What A Reviewer Should Actually Look For When Performing Bank Reconciliations
filed in Fraud, Money on Feb.10, 2009
It’s common knowledge that all bank accounts should be reconciled on a timely basis. It also makes perfect sense for someone other than the person responsible for writing checks to be in charge of doing the reconciliations. However, a proper reconciliation is more than that. It also includes critical steps that look for check fraud and identify unauthorized disbursements. A well-meaning employee might not understand that there is more to a reconciliation than just comparing the check register to the bank statement every month.
Consider the following steps to your monthly bank reconciliation process:
- Review check endorsements for irregularities. Compare the check payee on the face of the document to what is recorded in the register.
- Turn the check over and confirm that the endorsement agrees with what is written on the face of the check. Never assume just because a check cleared the bank that it was properly endorsed.
- Look for any unusual attributes or characteristics in the endorsement, such as a second endorsement by a third party.

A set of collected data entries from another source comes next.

Simulation summary

When a gain peak (mostly the N-C stretch of CH2 bonded to C and N) in the infrared difference spectrum (after less before, reacting groups only, field normal to the surface, 20 cm-1 line width) of the step N-H* + Hf(NEtMe)4 → N-Hf(NEtMe)3* + HNEtMe on (101) surface of α-cristobalite SiO$_{2}$ with 4.9 NH$_{2}$ groups per nm² (1.6 nm² cell) is calculated with r2SCAN+rVV10 (remark: such values missed their lab check in r2SCAN+rVV10; one of several forms of this termination; the product may have lower forms), the ω$_{harm}$ is 1169 cm^-1.

When interstitial H next to interstitial N in diamond cubic Si in Fd-3m (charge 0, C1 symmetry, local vibrational mode: the 3rd highest of 4) is calculated with PBEsol at r2SCAN's lattice (remark: the structure may be metastable in r2SCAN), the harmonic frequency calculated in the 64-atom host supercell with one k-point is 1020 cm^-1.

We ran HSE06 at r2SCAN's lattice on the Si$_{N}$–Ge$_{Si}$ pair in beta-silicon nitride (charge +3, Cs symmetry, local vibrational mode: the 2nd highest of 4, mostly of atoms other than the defect's Si, in a phonon gap) (remark: its lab check passed, but had no case like this) and found that its harmonic vibrational wavenumber is 797 cm^-1.

When the band of the O-H stretch of hydrogen-bonded OH bonded to two Hf (one mode per cell) at the reacting site before the step Mo(CO)6 → Mo(CO)5* + CO on hydroxylated m-HfO$_{2}$(-111) surface (OH coverage: 2.3 nm⁻² terminal, 2.3 nm⁻² bridging) (1.3 nm² cell) is calculated with r2SCAN+rVV10 (remark: such values missed their lab check in r2SCAN+rVV10), the ω$_{harm}$ is 3112 cm^-1 and the ν̃_harm with H replaced by ²H is 2270 cm^-1.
Simulation summary

formula  space group  case  method  remark  computed Eg [eV]  lab value
CdHgSSe  R3m  at 4 GPa  DFT-LDA  -  0.00  -
CaMgGe₂Si₂  R3m  -1.5% uniaxial strain along [1-100]  r²SCAN  -  0.00  -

- Consider the nature of the endorsement and be sure it seems reasonable. For example, it would be questionable for a non-local check to be deposited into a local bank account.

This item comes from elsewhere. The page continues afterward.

Calculations on the (110) surface of RuIr2NiAl4 (space group P4mm) (8.4 Å film) with MACE-MPA-0 (machine-learned potential) yield a surface energy of 1.97 J/m2. With hybrid DFT (HSE06), we obtain for rhombohedral ordered Mg0.5Cd0.5S0.5Te0.5 (11-20) (space group R3m) (thickness t = 6.5 Å) a surface energy of 0.32 J/m2.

- Review the list of checks voided during the month, if any, to determine that they did not subsequently clear the bank.
- Investigate any checks written for large, even amounts or checks written for an amount just below the organization’s threshold for approval by senior management.
By spending some additional time during the reconciliation process, an organization has a greater chance of preventing and detecting fraud.
Jessica Puckett, CPA

March 3rd, 2009 on 4:56 pm
This is good information. I work with many small NFPs that need good internal controls because of their small staff and little segregation of duties.